── Selected excerpt ──
Build an n8n Workflow That Extracts, Verifies, and Validates Claims in Your Drafts

Iqbal Ali
By
·

Validating claims is important these days. Whether we’re writing a LinkedIn post or an article, we’re exposed to a lot of misinformation, so it’s important to ensure what we post is accurate.

For a really long time now, I’ve been trying to be that guy who’s super organised with my research. Read something interesting or come across an interesting fact? Add it to my second brain. Chanced upon some research while browsing or chatting to someone? Second brain. Hear a mention on the radio while driving? Second brain it somehow.

In reality, I’m very unprepared for insights in my day-to-day life. Instead, I’ll only realise the importance of something when I’m writing a post or article, and in that instance, I’ll need to track down that source again.

Rough draft --> Extract claims --> Check numbers --> Check accuracy --> Document claim

Here’s how my process usually goes after having written a rough draft:

  • Extract claims from my draft.
  • Check numbers: search primary or reliable sources to validate any numbers
  • Verify accuracy: Is the claim a misunderstanding of the original text or just plain wrong?
  • Document the claims in a way that’s ready to use as references

This process is time-consuming and mostly automatable, so I created an n8n workflow that reduces some of the friction. It doesn’t completely cut out the human. I’d still have some work to do, but my work should be greatly reduced.

If your process is similar to mine and you use n8n, you can download and use the workflow. There’s a link to the workflow at the end of the article. But even if this isn’t directly useful, I think there are some techniques worth taking away to apply to a wider range of workflows.

Either way, I hope this article provides a useful breakdown of this workflow.

High level overview

At first glance, this seems intimidating. But the key is to focus on the top section:

Full n8n workflow. Top section includes the main workflow, and there are five boxes of mini-workflows that are called by the main workflow

The top section is the main workflow that makes a number of HTTP Requests to webhooks (those five boxes), each of which performs a specific action. I’ve separated these because I ultimately want to turn them into APIs and further improve them.

Each workflow can be called separately, like a mini-API service. When put together, they deliver a list of claims to a Google spreadsheet like this:

Google Spreadsheet with five columns: Claim, Source, PublishedDate, Links, and Validated

The spreadsheet has five columns: Claim, Source, PublishedDate, Links, and Validated. Hopefully, this should be self-explanatory. It’s worth noting that the workflow errs on the side of caution, so treat “Validated: FALSE” as something to follow up on. It’s not necessarily the case that the claim is invalid; it’s just that the system could not validate it.
───
According to the article on the n8n claim-validation workflow, in what kind of file does the list of claims end up once the separate workflows are put together?
── Information ──
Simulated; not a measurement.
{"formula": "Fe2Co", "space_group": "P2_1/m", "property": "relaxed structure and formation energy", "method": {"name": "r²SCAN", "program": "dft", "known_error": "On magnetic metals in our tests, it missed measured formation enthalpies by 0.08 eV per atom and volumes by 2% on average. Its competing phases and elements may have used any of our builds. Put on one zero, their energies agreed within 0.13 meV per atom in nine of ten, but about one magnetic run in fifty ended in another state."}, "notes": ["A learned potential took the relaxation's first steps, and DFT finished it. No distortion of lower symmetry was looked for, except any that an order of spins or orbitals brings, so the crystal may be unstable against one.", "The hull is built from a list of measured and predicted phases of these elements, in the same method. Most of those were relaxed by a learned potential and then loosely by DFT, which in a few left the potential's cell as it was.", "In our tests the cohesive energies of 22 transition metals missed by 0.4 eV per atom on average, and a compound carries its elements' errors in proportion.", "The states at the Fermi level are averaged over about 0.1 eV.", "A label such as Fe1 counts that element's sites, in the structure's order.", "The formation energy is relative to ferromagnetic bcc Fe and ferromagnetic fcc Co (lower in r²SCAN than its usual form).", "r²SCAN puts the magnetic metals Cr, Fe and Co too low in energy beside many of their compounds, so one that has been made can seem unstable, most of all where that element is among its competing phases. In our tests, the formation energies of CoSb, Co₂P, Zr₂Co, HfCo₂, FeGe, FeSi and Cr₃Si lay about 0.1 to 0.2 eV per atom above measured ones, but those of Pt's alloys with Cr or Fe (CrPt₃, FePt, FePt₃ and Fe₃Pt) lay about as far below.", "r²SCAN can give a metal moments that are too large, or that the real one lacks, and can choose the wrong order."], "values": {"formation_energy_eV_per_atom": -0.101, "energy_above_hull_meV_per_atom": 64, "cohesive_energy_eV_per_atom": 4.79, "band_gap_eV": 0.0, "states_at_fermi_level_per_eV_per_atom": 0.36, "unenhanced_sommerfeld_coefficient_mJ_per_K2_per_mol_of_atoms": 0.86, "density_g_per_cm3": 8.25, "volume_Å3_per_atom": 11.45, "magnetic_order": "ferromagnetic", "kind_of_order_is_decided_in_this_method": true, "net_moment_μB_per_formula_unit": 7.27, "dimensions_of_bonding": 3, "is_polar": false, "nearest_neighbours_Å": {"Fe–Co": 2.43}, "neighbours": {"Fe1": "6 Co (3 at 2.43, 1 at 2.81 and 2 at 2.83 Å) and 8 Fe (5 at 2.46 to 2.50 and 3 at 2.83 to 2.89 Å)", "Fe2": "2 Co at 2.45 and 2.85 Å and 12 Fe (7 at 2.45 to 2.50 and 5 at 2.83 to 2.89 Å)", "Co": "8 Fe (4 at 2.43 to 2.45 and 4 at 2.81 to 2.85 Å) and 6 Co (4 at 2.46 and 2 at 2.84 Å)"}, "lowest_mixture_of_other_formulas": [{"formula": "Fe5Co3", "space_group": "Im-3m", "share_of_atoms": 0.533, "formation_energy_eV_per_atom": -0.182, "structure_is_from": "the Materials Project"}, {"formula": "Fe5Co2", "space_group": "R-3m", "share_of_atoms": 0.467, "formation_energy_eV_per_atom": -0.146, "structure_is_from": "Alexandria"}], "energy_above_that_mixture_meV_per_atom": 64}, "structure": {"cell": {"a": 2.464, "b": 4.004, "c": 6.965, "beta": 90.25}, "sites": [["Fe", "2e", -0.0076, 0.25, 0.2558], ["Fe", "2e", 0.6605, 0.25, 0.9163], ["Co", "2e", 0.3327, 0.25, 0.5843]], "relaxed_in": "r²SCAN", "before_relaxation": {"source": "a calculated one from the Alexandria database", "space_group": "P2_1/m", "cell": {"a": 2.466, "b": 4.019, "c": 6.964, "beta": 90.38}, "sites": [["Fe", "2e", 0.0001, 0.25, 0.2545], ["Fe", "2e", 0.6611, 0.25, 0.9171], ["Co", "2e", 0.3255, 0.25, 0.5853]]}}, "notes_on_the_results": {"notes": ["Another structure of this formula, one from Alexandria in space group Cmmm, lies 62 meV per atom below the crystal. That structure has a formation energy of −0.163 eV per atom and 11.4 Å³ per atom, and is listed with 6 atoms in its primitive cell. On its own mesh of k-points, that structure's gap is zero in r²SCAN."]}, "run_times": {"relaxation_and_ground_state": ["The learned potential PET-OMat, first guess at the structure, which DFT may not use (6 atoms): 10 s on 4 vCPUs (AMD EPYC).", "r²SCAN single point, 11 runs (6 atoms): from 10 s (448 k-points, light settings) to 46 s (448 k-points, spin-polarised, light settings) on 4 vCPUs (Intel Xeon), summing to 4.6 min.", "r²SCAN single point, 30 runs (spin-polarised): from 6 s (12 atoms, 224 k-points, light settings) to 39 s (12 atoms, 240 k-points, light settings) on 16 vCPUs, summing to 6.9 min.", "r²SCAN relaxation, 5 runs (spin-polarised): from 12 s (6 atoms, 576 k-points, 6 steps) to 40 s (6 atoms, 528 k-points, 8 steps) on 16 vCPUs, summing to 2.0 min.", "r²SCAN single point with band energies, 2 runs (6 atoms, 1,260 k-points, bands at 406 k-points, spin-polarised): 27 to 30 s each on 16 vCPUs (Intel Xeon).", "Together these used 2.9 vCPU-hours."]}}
───
── Information ──
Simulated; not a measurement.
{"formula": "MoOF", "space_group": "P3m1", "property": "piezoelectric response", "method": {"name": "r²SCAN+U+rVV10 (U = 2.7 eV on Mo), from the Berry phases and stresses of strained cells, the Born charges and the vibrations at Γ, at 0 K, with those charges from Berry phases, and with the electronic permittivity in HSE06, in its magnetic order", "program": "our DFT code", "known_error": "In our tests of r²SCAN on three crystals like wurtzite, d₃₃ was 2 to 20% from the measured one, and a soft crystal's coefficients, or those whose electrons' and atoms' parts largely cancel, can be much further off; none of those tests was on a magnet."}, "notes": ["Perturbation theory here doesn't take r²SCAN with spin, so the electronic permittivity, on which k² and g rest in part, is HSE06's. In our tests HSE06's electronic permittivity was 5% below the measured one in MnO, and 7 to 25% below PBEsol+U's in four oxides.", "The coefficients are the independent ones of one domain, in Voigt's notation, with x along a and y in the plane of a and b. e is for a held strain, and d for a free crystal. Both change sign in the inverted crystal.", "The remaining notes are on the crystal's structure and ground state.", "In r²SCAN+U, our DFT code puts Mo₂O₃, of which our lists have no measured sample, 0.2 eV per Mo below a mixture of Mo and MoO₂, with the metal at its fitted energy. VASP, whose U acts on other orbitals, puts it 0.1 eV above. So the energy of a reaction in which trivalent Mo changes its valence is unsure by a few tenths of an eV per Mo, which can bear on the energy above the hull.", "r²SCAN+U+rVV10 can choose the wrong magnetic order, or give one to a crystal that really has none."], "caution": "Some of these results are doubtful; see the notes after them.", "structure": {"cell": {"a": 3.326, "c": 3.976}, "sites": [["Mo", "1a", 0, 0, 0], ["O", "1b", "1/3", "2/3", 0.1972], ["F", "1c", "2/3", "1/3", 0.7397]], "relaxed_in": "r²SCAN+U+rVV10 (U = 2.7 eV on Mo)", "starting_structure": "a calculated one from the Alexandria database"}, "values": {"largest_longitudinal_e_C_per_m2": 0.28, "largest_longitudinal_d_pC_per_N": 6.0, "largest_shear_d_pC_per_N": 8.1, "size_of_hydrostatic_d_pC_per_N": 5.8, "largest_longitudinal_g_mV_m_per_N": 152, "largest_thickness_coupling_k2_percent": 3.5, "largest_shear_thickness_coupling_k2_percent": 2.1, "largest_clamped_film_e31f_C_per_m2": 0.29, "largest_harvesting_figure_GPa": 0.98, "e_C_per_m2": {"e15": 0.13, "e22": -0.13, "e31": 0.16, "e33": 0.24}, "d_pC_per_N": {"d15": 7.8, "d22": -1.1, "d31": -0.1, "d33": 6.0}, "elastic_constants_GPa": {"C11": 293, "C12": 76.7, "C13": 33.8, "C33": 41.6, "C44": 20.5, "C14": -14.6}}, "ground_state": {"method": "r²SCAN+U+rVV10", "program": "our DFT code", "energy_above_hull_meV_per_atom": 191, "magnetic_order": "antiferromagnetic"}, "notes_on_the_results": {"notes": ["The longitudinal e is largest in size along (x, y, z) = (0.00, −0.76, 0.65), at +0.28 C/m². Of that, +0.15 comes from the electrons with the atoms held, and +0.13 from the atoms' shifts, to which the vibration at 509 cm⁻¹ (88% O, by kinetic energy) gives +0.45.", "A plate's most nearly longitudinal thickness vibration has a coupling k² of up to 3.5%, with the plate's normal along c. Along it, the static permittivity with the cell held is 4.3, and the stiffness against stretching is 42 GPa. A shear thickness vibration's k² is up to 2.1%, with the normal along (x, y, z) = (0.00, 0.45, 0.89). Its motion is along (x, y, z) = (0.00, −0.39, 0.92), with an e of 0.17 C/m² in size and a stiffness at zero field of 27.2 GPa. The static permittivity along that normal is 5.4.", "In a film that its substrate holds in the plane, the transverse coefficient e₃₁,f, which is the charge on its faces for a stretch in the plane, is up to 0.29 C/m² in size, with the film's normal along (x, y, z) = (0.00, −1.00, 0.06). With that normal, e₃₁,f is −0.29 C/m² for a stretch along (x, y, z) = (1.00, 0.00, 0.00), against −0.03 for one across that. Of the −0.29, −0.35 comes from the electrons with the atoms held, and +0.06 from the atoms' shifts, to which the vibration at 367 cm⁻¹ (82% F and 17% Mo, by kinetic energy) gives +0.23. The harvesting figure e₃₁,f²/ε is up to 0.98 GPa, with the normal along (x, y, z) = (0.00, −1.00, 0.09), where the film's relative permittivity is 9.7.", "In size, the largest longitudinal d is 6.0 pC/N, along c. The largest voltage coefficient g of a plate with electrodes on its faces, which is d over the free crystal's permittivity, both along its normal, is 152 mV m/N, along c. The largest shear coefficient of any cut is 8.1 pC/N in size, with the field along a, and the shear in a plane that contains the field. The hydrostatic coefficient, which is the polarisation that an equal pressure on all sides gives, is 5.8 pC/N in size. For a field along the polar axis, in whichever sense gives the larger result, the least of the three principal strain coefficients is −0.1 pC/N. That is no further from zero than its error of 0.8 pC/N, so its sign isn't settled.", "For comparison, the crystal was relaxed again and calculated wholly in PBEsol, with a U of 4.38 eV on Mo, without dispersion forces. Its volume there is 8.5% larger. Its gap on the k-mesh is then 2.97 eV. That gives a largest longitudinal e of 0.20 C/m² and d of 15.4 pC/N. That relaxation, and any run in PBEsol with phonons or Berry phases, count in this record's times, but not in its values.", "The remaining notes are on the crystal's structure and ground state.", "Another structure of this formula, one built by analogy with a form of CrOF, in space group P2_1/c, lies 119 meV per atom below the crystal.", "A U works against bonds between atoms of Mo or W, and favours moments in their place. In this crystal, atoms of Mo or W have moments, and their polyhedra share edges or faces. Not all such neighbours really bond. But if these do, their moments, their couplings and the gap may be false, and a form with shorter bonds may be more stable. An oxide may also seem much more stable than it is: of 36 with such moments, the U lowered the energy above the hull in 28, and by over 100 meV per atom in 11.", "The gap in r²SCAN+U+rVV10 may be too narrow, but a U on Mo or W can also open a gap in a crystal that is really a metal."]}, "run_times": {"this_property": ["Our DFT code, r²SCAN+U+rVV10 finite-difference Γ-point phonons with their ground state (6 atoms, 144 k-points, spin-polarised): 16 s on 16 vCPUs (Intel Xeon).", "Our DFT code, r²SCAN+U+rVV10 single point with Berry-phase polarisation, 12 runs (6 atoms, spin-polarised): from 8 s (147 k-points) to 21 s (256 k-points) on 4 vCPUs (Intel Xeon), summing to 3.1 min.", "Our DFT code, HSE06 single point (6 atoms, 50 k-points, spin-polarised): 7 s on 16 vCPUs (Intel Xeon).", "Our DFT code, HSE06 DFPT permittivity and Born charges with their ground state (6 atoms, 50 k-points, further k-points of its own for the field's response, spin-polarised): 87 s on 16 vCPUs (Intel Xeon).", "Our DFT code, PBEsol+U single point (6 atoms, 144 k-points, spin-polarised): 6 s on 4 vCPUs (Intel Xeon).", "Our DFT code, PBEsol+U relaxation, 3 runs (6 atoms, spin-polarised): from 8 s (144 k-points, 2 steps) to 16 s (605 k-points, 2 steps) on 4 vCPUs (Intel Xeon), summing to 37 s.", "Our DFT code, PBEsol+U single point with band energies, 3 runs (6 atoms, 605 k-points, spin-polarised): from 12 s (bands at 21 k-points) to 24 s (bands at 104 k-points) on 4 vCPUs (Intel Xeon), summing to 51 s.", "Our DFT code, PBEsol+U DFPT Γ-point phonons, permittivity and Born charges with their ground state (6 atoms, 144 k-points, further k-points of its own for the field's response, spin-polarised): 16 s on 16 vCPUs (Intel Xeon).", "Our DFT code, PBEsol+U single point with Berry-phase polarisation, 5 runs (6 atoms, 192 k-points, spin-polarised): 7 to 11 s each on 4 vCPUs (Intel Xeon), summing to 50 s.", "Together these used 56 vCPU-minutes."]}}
───
Result of the task:
A Google spreadsheet.